Concept

Node

A process of Elasticsearch. It's recommended to lanuch only one process per server.

Coordinating Node: The node that processes the request. It proxies the requests to the correct nodes. All the nodes are this kind of node by default.
Data Node: The node that saves data. The node is data node by default. We can change that by node.data: false.
Master Node: The nodes that
- handle create/delete index
- decide the shard are set to which node
- maintain the cluster state
In a cluster, we usually create more than one master nodes. Each node works only as a master node.

In a cluster, there are multiply master eligible node. It could be elected as the master node if the current one doesn't work. The node is master eligible by default. We can change that by node.master: false.

Cluster State

The cluster state includes:

the info of all the nodes
the info of all the indexes and their setting and mapping
the routing of shards

Master eligible node

The nodes will ping each other, the node whose node id is the smallest will be elected as master node.

There is a classic problem of the distributed system, Split-brain.

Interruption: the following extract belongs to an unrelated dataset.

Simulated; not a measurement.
{"formula": "K2FeP2O7", "space_group": "P-42_1m", "property": "electronic permittivity and Born charges", "method": {"name": "HSE06 perturbation theory, with the ions held, on the structure from r²SCAN+U (U = 2.5 eV on Fe), in its magnetic order", "program": "dft", "known_error": "In our tests of HSE06 on 15 magnetic insulators, beside four in which it gave no value or didn't finish, the electronic permittivity was typically 6% from the measured one, and no crystal's mean error was much over 10%, except in two compounds of Eu, whose values were 20 and 51% too high."}, "notes": ["The indices and the reflectance, at normal incidence, hold well below the gap and above the vibrations, and the polarisability is by Clausius and Mossotti's relation. A single permittivity is a mean over directions, and the single index and the reflectance follow from the mean electronic permittivity. The principal indices are listed lowest first, and the birefringence is their spread.", "Tensors have x along a and y in the plane of a and b, and a Born tensor is that of the atom at its site's listed position, with a row for each direction of the field. An element's sites are numbered in the structure's order.", "The structure's stability wasn't tested in HSE06.", "The remaining notes are on the crystal's structure and ground state.", "In our tests on oxides, the gap in r²SCAN with a U missed measured ones by 0.5 eV on average, and was about as often too wide as too narrow.", "r²SCAN+U can choose the wrong magnetic order, or give one to a crystal that really has none."], "caution": "The crystal's structure or ground state is in some doubt; see the notes after the results.", "structure": {"cell": {"a": 8.118, "c": 5.511}, "sites": [["K", "4e", 0.1656, 0.6656, 0.4897], ["Fe", "2a", 0, 0, 0], ["P", "4e", 0.3665, 0.8665, 0.0389], ["O", "2c", 0, 0.5, 0.863], ["O", "4e", 0.3643, 0.8643, 0.7675], ["O", "8f", 0.0763, 0.2068, 0.8385]], "relaxed_in": "r²SCAN+U (U = 2.5 eV on Fe)", "starting_structure": "a measured one from the Crystallography Open Database"}, "values": {"electronic_permittivity": 2.36, "refractive_index": 1.54, "principal_refractive_indices": [1.503, 1.553, 1.553], "birefringence": 0.05, "reflectance_below_the_gap": 0.045, "electronic_polarisability_Å3_per_formula_unit": 13.5, "electronic_permittivity_tensor": [[2.41, 0, 0], [0, 2.41, 0], [0, 0, 2.26]], "born_charges_e": [{"site": "K", "mean": 1.2, "tensor": [[1.11, 0.11, -0.02], [0.11, 1.11, -0.02], [0, 0, 1.39]]}, {"site": "Fe", "mean": 2.18, "tensor": [[2.66, -0.04, 0], [0.04, 2.66, 0], [0, 0, 1.22]]}, {"site": "P", "mean": 3.34, "tensor": [[3.64, 0.08, 0.01], [0.08, 3.64, 0.01], [-0.02, -0.02, 2.73]]}, {"site": "O1", "mean": -1.87, "tensor": [[-2.25, 1.26, 0], [1.26, -2.25, 0], [0, 0, -1.1]]}, {"site": "O2", "mean": -1.4, "tensor": [[-1.2, -0.02, -0.05], [-0.02, -1.2, -0.05], [0.01, 0.01, -1.8]]}, {"site": "O3", "mean": -1.65, "tensor": [[-1.33, -0.4, -0.03], [-0.48, -2.42, -0.23], [-0.01, -0.07, -1.2]]}]}, "ground_state": {"method": "r²SCAN+U", "program": "dft", "energy_above_hull_meV_per_atom": 0, "magnetic_order": "antiferromagnetic"}, "notes_on_the_results": {"notes": ["The remaining notes are on the crystal's structure and ground state.", "Learned potentials relaxed some other structures of this formula and put them higher, and DFT didn't calculate them, so one may still be lower."]}, "run_times": {"this_property": ["HSE06 single point (24 atoms, 8 k-points, spin-polarised): 1.8 min on 16 vCPUs (Intel Xeon).", "HSE06 DFPT permittivity and Born charges with their ground state (24 atoms, 8 k-points, further k-points of its own for the field's response, spin-polarised): 3.4 min on 32 vCPUs (Intel Xeon).", "Together these used 2.3 vCPU-hours."]}}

If the node1 is out of connection, the node3 will be elected as a master. When node1 is back to connection, there are 2 master nodes.

split-brain

To avoid this problem, we should stop node1 to be elected as the master. Therefore, we can set a quorum. Only if the number of master eligible nodes is bigger than quorum, the election can take place.

quorum = (Total number of nodes / 2) + 1

Elasticsearch handled this for us.

Shard

There are 2 kinds of shard, primary shard and replica shard.

Primary shard

We can spread the data of an index on different data nodes for the horizontal scaling.

The primary shard is defined when creating an index, it can't be changed unless reindexing.
Replica Shard

It replicates the primary shard. It can be promoted as the primary shard when the primary one lost.

It also improves reading performance. However, too many replica shards will have a negative impact on writing performance.

With primary shard and replica shard, ES can handle the accident of nodes.

accident-handling

For example, here are the shards of an index tmdb.

PUT tmdb
{
  "settings": {
    "number_of_shards": 3,
    "number_of_replicas": 1
  }
}

shard-setup

Now, if the node2 is down.

node2-down

After a while, ES will relocate the shards.

relocate-shards

Saving documents on shards

The shard that the document will be saved is calculated by:

shard = hash(_routing) % nb_of_primary_shard

The doc routing is id by default.

Refresh

refresh

Refresh means writing data from the index buffer to the segment.

The collection of segments is a shard.

When there is a new doc is indexed, a new segment will be created.

Refresh freq: 1s

If the index buffer is full (10% of JVM), refresh will be triggered, too.

Transaction log

transaction-log

It costs time to write the segment to disks. To improve the performance, the segment is, first, written into the cache, and allow to be used for searching.

To keep the data when there is an accident (e.g. out of the electricity), the document will be written into the transaction log, and the transaction log is written into the disk.

After each refresh, the index buffer will be cleaned up. While the transaction log won't be.

Flush

flush

Flush will:

clear the index buffers and transaction logs
write the segments into disks

It will be triggered:

every 30 min
when the transaction log is full (512 MB)

Merge

It does 2 things:

reduce the nb of segments
delete removed documents